Have you got a role for Dexter Fletcher in the sequel?

Matthew Vaughn: Actually we were thinking of Dexter to play the Oliver Platt role. He came in and auditioned for it, and again, I get why Fox were nervous, saying “you can’t have all these Brits,” but I like working with my friends. It’s so much easier to turn up with my mates on set, you have a laugh. I don’t have to pussy foot around, I can just say, do this, do that, and they get on with it. If I can cast my mates in every movie then I will.

On 3D and Comic Books:

Almost about every superhero or comic-based film is coming out in 3D now. Were you asked to make it in 3D?

Matthew Vaughn: I’m sure if we’d had more time they might have brought it up. I’m not a big fan of 3D. I think Avatar works for 3D, because they really shot and designed it. Half these films I see, it’s sort of…tacked on. It just doesn’t feel like they’ve designed every shot to be3D. Yeah, they have something coming towards the camera now and again, but what I love about Avatar is the way they made it to give it more depth, and you can just tell that Cameron knows what 3D means, but the rest of these directors. – You know when they do this post-conversion shit, and then it cut’s too quick. They’ve cut it in 2D, and in 3D and you’ve got to slow it down. I find the glasses really annoying, and my kids hate it as well, and they take the glasses off halfway through. I’m like, “no, you’ve got to watch it with them on,” and they don’t care. Maybe I should be more of a fan but for me Avatar’s the only 3D movie where I became immersed in a world. Doesn’t Cameron call it Real-D or something? He’s right. I think Hollywood’s f@%king up 3D now as well. They’re cheapening the process so that people don’t care anymore.

Did you apply a comic book style to the movie?

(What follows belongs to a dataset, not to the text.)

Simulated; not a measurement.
{"formula": "Ca3Zr2SnN6", "space_group": "C2/m", "property": "orbital make-up of the electronic states", "method": {"name": "r²SCAN, with Löwdin's projections of the states", "program": "our DFT code", "known_error": "In our tests on 61 crystals, our DFT code and VASP agreed within 0.05 eV on a centre and 1 point on a share nine times in ten, but another choice of orbitals often changes a share by 10 to 60% of itself, and typically moves a centre by 0.1 eV, or by 0.3 for an early metal's d and 0.7 for a metal's p."}, "notes": ["Our DFT code projects the states on free atoms' orbitals, made orthogonal by Löwdin's method, and our own script averages over energy, so counts and shares are approximate.", "A shell's centre is the mean energy of the middle 80% of its filled states, over all its element's atoms, and its marks are the means around their 10% and 90% points. Its count includes its share of the bonds, so a formally empty shell has one too.", "What a shell has below the lowest energy that is counted, as in the 2s bands of N, O and F, is left out, so its count can be short.", "Energies are from the valence-band top, and states are counted down to −12 eV, or −17 for Sn 5s. A shell may have gaps between its marks, so its centre is a mean and needn't be a level. Weight in a distant band can pull a mark far out, and the centre too.", "The shares of the highest filled and the lowest empty state are means over any states that are degenerate with them. Those within 0.3 eV can differ, since a flatter band nearby can outweigh that state.", "The rest of the states lies in shells that aren't named, such as most elements' outer s, or in no orbital, as between the atoms. Most metals' empty p shells aren't projected on, so their neighbours' counts and shares take in part of that weight.", "The empty d shell of Ca is projected on for the shares, and not for the counts.", "The d shell of Ca is wide enough to take in part of the neighbours' states, so its weight in the filled states can be too high.", "These states are calculated without spin–orbit coupling, which would split Sn 5p.", "The remaining notes are on the crystal's structure and ground state.", "The gap in r²SCAN is typically 20 to 30% too narrow, by our tests."], "structure": {"cell": {"a": 5.729, "b": 9.921, "c": 5.914, "beta": 108.83}, "sites": [["Ca", "2a", 0, 0, 0], ["Ca", "4g", 0, 0.3338, 0], ["Zr", "4h", 0, 0.1669, 0.5], ["Sn", "2d", 0, 0.5, 0.5], ["N", "4i", 0.235, 0, 0.7184], ["N", "8j", 0.2413, 0.3311, 0.7174]], "relaxed_in": "r²SCAN", "starting_structure": "a calculated one from the Alexandria database"}, "values": {"filled_shells": {"Zr 4d": {"electrons_per_atom": 2.0, "centre_eV": -2.65, "lower_mark_eV": -4.4, "upper_mark_eV": -1.3}, "Sn 5s": {"electrons_per_atom": 1.0, "centre_eV": -7.93, "lower_mark_eV": -14.1, "upper_mark_eV": -5.4}, "Sn 5p": {"electrons_per_atom": 1.2, "centre_eV": -3.56, "lower_mark_eV": -4.1, "upper_mark_eV": -2.2}, "N 2p": {"electrons_per_atom": 4.4, "centre_eV": -1.96, "lower_mark_eV": -3.9, "upper_mark_eV": -0.6}}, "shares_within_0.3_eV_of_the_valence_band_top_percent": {"N 2p": 92, "Ca 3d": 3, "Zr 4d": 2, "the rest": 3}, "shares_within_0.3_eV_of_the_conduction_band_bottom_percent": {"Zr 4d": 48, "Ca 3d": 30, "N 2p": 9, "Sn 5s": 8, "the rest": 5}, "shares_of_the_highest_filled_state_percent": {"N 2p": 96, "Zr 4d": 1, "the rest": 3}, "shares_of_the_lowest_empty_state_percent": {"Zr 4d": 47, "Ca 3d": 38, "N 2p": 6, "Sn 5s": 4, "the rest": 4}}, "ground_state": {"method": "r²SCAN", "program": "our DFT code", "energy_above_hull_meV_per_atom": 48, "magnetic_order": "none"}, "run_times": {"this_property": ["Our DFT code, r²SCAN single point with density of states, 2 runs (12 atoms, 180 k-points, 1,440-point k-mesh for the density of states): 24 to 26 s each on 16 vCPUs (AMD EPYC).", "Of these, the runs added for the analysis of the shells (methods run: r²SCAN) used 6.4 vCPU-minutes.", "Of these, the runs added for the analysis of the band edges (methods run: r²SCAN) used 6.9 vCPU-minutes.", "A calculation may also rest on runs that weren't added for it."]}}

Matthew Vaughn: It’s funny, because people are always asking, “what’s your style as a filmmaker?” and it’s very simple. I just want to tell a story, and every shot, keep that narrative drive moving on, and I don’t like throwing the camera around. I see these movies where I have no idea who the f@%k is doing what to who, and what characters are meant to relate to. Because this is set in the 60s, I tried not to shoot it in a very modern style. I tried to go back to the Frankenheimer, very traditional framing, camera movement when it needs to move, not just throwing it around and whizz-bang. I tried to keep it as classic as possible, and tell a story. The thing I like about this movie is there’s a good story and good characters, and that’s what traditionally has been missing in a lot of the superhero films; it’s just like people blowing up buildings and flying around.

It looked like a lot of energy had to be spent making some of the tropes of the comic book work though, from the suits they were wearing, to the reason Emma Frost is dressed as she is, did you ever get fed up of it?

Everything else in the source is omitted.